Afternoon Rusting

My last post was the very first code I’ve written in Rust without following a guide/tutorial. I understand some of the core concepts of Rust very well (ownership for instance). But without writing code, I’ve missed some elementary facts. My next project was writing a simple list implementation in Rust, which will be the content of my next post. But first I want to write about the first issue I had faced. And it has to do with methods, function overloading and this line of code: impl Animal for &Bar {.

The way we declare methods in Rust is different from what I’m used to from C++. Methods in rust, are functions that operate on an object. Unlike C++, Methods have to be explicit about how they receive the object they work on. The way you receive it has to do with ownership, the method can either take ownership of the object it operates on, take a reference to it, or take a mutable reference. The ownership rules discussed in a previous post still apply. While easy to understand, the implication surprised me, unlike C++, it is not very “trivial” to call Methods of another type, as this example will demonstrate:

struct Bar {
    x : i64,
}

impl Bar {
    fn test(self) {
        println!("test");
    }
}

struct Foo {
    y : Bar,
}

impl Foo {
    fn test(&self) { self.y.test();}
}

And the related error message:

error[E0507]: cannot move out of borrowed content
  --> src\main.rs:16:22
   |
16 |     fn test(&self) { self.y.test();}
   |                      ^^^^^^ cannot move out of borrowed content

As I’ve said, ownership rules still apply. In the test method of Foo, I’ve only borrowed the Foo object (noted by &self argument), so inside the method I can’t take ownership on the self object. It is even more inclusive than I initially thought, not only I can’t take ownership on the entire object, but I can’t even take ownership of one of its members. Such a wonderful way to avoid the all too familiar “use after move” bug from C++. The easiest way to work around this problem is to clone the information you need (y in this case), although it does come with the cost of performance.

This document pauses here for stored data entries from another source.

Computed values

1. ScIn2AlO6 [R3]: DFT-HSE06 calculated band gap 4.49 eV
According to PBE, Fe2P-type Pt₂Ge has a volume of 15.8 Å³/atom. According to r2SCAN, a sheet of Y3I2Cl has a formation energy of -1.34 eV/atom.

{"formula": "Al₄LuSrGe₄", "sg": "P2/m, monoclinic", "case": "+2.4% equibiaxial strain in (001)", "xc": "PBEsol", "DOS within ~0.2 eV of EF [states/eV per atom]": 0.249}
{"formula": "Cs5NaSe3", "sg": "P-62m", "xc": "PET-OMAD-S (machine-learned potential)", "Hill-averaged shear modulus GH [GPa]": 2.76, "aggregate Young's modulus Y (VRH) [GPa]": 7.64, "elastic constant C11 [GPa]": 26.47, "elastic constant C12 [GPa]": 21.59, "elastic constant C13 [GPa]": 1.01, "elastic constant C33 [GPa]": 13.43}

the aqueous cleavage of the Ga-As bond of Ga(OH)2(H2O)-AsH2 (a cluster model of GaAs) by H3PO4, 1 further explicit water, etchant at 1 mol/L, a path on which the metal first binds the new group by ωB97M-V/C-PCM//B3LYP-D4 (remark: this method missed its lab check; the metal has fewer neighbors than in many solids, so may react far more easily than its film; the metal may hold too few waters; ωB97M-V's barriers on metals are below measured ones) -> activation free energy at 25 °C (largest rise from the reactants or any earlier minimum) 74.4 kJ/mol, lg(k/s⁻¹) per bond from Eyring theory at 25 °C and c(etchant) = 1 mol/L -0.2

First-principles data

When P2 adsorbed on the Mo(110) surface is calculated with rev-vdW-DF2 (remark: some starts fell apart, so it may be short-lived), the minimum adsorbate–surface P–Mo distance is 2.42 Å and the d_P–P of the adsorbed species is 2.25 Å.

DFT results

Crystal	Symmetry	Theory	Result	measured
Mg₂CuAl₃	P6₃/mmc, no. 194	r²SCAN	E_form -0.12 eV/atom	-
AgBiP₂S₆	P1̄, no. 2	r2SCAN+D4	volume 22.1 A^3/atom	volume 21.67 Å³/atom (293 K, diffraction)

| crystal | space group | method | remark | energy relative to the P21/c structure [meV/atom] |
|---|---|---|---|---|
| HfO2 | P42/nmc | DFT-LDA | doubtful: it includes the strain energy of another functional's geometry | 40.12 |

Ga substituting for Zn in ZnInPS in R3m (1 in 7) was studied in r²SCAN+D3(BJ)-ATM, where its net spin moment of the cell equals 0.926 μB and its largest spin moment on one atom equals 0.227 μB.
Within r²SCAN, a S_{O} center in SrRuOsO6 in No. 149 (5.56% S doping) (remark: doubtful) is found to have a net spin moment of the cell of 0.000 μB and a largest spin moment on one atom of 1.457 μB.
A v_{Sb}⁰ center (next to 1 Al and 3 In) in ordered In0.75Al0.25As0.5Sb0.5 in No. 1 (32 atoms per supercell) was studied in mBEEF, where its net spin moment of the cell equals 0.999 μB and its largest spin moment on one atom equals 0.199 μB.
Within r²SCAN, a Mo_{Ca} center in CaGa4O7 in No. 15 (substituted fraction x = 1/4) is found to have a net spin moment of the cell of 4 μB.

Calculated properties

the Pt-Rh compound PtRh3 (P4/mmm) was studied in PET-OMat-S (machine-learned potential), where its atomic volume equals 14 A^3/atom.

| Crystal | Symmetry | Case | Theory | Remark | Valence band maximum below the vacuum level [eV] |
|---|---|---|---|---|---|
| MgSiO₃ ilmenite | - | (0001)-oriented surface, thickness t = 4.6 Å | PBE | - | 4.5 |
| Hf₃TiSe₈ | C2/m | sheet, 2L | PBE+D3(BJ) | doubtful: the cells may differ in a second way, such as a distortion that only some of them made, so their differences needn't come from the stated change | 5.4 |
| ScAsSeTe₂ | - | sheet | HSEsol | doubtful | 6.1 |
| 4H-SiC | - | (101̄0)-oriented surface, 5.3 Å thick hydrogen-passivated film | PBEsol | - | 5.1 |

However now I had a problem. A method that takes a reference is superior, as it can be used in any context. But such a method might impact performance compared to a version taking ownership. My C++ driven instinct led me to try both versions. A method that takes ownership, but doesn’t clone the information, and another method that will take a reference but clone the data. This way, when possible you can use the version that takes ownership to increase performance. This was when I found out, the hard way, that Rust doesn’t allow function overloading. Oh well, this is a problem.

Now, if Rust doesn’t have function overloading, how come iterating an iterator can either consume the iterator or borrow it? It definitely does seems that iterator has some kind of function overloading. Researching the topic led me to a code example similar to this one: impl Animal for &Bar {. Surprised, I found out that you can impl not only on the raw type, but on reference to type as well, or at least that what I initially thought. To better understand this feature, I’ve made some tests. All can be found in a repository here.

What I found was as follow: you can overload functions, but only if they are a part of a trait definition, which seems to be how iterator works for Vector for instance. Also note, you can implement the same function on the type itself, but this will always hide the trait method.

Overloading functions work as follows:

impl Animal for Bar {

    fn print(self) {
        println!("In Bar self impl: {}", self.x);
    }
}

impl Animal for &Bar {
    fn print(self) {
        println!("In &Bar self impl: {}", self.x);
    }
}

impl Animal for &mut Bar {
    fn print(self) {
        println!("In &mut Bar self impl: {}", self.x);
    }
}

The function, as required by traits, has the same signature, yet the self is different in each case, as the type itself is different. In practice, when using Bar you can now call the print function in any context, whether you have a reference to an object of type Bar, or you own it.

On a more personal note, I think I’m going to change a little the format of future posts. I feel like I want to write more code and share my experience, instead of “teaching” what I have found. I also think it is more appropriate to my current level of Rust skills. It probably means future posts will contain more coding examples but might be less verbose.